» **Questions**
1. From the page on reducing git fetch and checkout times, list all the command lines shown directly after "Another way to reduce how much you fetch is to create a shallow clone:".
2. According to the page on reducing git fetch and checkout times, which command can be run at any time to restore full history?

» **Excerpted passage**
Reduce fetch and checkout times in git

Some repos can be huge, like Azure/azure-sdk-for-net (at the time this was written) due to a number of factors, like history, old binaries, or other large files. A repo could also have a relatively small history but a huge amount of files that take a very long time to check out. You can both reduce the time it takes to fetch such a repo and how long it takes to check out files.

Reduce how much you fetch

One way to reduce how much much you fetch is to fetch a single branch. For example, assuming your upstream and origin remotes are set to the primary repository and your fork respectively, it’s rarely necessary to fetch more than the main branch e.g., git fetch upstream main to fetch just the upstream remote’s main branch. This will avoid fetching any other branches and all the objects referenced by those branches, tags, etc. I take advantage of this in my git sync alias, for example.

But if you often find yourself just running something like git pull, it’s beneficial to set remote tracking refspecs in your configuration file to only those branches of interest.

If you open your .git/config file from the root of your repo, you should see something like this somewhere:

[remote "upstream"]
    url = https://github.com/Azure/azure-sdk-for-net.git
    fetch = +refs/heads/*:refs/remotes/upstream/*

This means that any remote branches from upstream will be fetched if not specified explicitly. You can change that pattern and add more, for example:

[remote "upstream"]
    url = https://github.com/Azure/azure-sdk-for-net.git
    fetch = +refs/heads/main:refs/remotes/upstream/main
    fetch = +refs/heads/release/*:refs/remotes/upstream/release/*

This will fetch only main and any branch starting with release/ from the upstream remote if no branch is specified explicitly.

If you work in a large team, this can save a lot of time if people are often pushing branches to a shared remote like your typical upstream remote.

Shallow clones

Another way to reduce how much you fetch is to create a shallow clone:

git clone --depth=1 https://github.com/heaths/azure-sdk-for-net.git
cd azure-sdk-for-net
git remote add upstream https://github.com/Azure/azure-sdk-for-net.git

Note that none of the history prior to the cloned branch - often main for many repos - will not be fetched, nor will any objects those commits reference. This could affect some commands that depend on the history, though that’s probably unlikely in most cases. Any commits after that time will continue to accrue, however.

You can run git fetch --unshallow at any time to restore full history. There are also ways you can make an existing repo a shallow clone, but by then you’ve already fetched the brunt of the repo. Given that fact, and that it’s not straight forward, I’ll not cover that now.

» **Information shown**
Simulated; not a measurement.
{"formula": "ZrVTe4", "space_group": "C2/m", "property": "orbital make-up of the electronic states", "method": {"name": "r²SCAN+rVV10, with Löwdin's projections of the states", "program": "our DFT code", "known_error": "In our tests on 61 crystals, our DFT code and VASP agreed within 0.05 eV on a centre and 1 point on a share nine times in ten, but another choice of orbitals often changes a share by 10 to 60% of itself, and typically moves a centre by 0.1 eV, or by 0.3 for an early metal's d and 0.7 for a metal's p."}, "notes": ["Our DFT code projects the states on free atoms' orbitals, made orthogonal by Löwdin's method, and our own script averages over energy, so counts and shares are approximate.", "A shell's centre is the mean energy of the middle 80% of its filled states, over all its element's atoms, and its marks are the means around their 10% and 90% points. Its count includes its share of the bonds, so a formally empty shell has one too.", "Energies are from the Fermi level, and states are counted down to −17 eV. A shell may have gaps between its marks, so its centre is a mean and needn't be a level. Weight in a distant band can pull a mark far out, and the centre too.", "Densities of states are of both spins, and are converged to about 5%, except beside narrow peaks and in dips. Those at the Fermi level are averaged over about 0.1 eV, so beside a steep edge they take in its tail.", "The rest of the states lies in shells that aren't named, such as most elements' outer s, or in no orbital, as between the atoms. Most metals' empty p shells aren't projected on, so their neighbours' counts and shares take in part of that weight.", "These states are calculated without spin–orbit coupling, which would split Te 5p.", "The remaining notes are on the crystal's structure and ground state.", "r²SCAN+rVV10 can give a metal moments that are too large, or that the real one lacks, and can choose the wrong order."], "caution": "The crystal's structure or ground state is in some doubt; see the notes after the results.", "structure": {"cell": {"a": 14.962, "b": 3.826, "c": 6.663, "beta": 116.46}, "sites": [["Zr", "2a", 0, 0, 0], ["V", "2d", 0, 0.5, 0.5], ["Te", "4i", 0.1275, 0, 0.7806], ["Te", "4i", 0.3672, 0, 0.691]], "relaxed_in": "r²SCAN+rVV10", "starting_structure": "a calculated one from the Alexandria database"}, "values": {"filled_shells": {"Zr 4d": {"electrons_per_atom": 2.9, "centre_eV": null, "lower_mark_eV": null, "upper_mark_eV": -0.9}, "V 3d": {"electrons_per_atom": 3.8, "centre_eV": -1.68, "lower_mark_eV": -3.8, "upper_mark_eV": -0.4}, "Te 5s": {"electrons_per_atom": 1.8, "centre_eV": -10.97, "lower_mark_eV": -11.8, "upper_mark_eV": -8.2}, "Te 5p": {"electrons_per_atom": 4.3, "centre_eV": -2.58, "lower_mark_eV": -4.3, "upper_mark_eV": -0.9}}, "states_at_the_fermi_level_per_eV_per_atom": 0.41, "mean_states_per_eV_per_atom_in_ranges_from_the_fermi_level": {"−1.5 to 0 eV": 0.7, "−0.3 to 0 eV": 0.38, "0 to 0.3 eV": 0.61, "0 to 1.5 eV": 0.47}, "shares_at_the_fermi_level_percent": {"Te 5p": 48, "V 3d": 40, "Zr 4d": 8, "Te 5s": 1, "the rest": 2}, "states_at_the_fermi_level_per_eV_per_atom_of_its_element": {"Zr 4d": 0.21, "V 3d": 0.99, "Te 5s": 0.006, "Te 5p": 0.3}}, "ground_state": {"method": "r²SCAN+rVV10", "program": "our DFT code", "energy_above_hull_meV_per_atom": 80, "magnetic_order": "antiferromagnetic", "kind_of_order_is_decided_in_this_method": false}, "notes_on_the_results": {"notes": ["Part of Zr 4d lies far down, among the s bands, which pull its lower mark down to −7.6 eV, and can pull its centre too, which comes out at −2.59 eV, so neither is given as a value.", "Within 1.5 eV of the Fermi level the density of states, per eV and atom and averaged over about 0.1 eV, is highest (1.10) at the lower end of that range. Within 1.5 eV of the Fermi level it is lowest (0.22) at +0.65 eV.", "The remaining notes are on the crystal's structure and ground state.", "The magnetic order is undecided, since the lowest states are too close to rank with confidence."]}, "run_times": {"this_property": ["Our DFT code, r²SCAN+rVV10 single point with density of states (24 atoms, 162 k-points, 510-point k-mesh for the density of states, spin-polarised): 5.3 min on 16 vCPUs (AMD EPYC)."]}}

» **Results for each task**
1.
- git clone --depth=1 https://github.com/heaths/azure-sdk-for-net.git
- cd azure-sdk-for-net
- git remote add upstream https://github.com/Azure/azure-sdk-for-net.git

2. git fetch --unshallow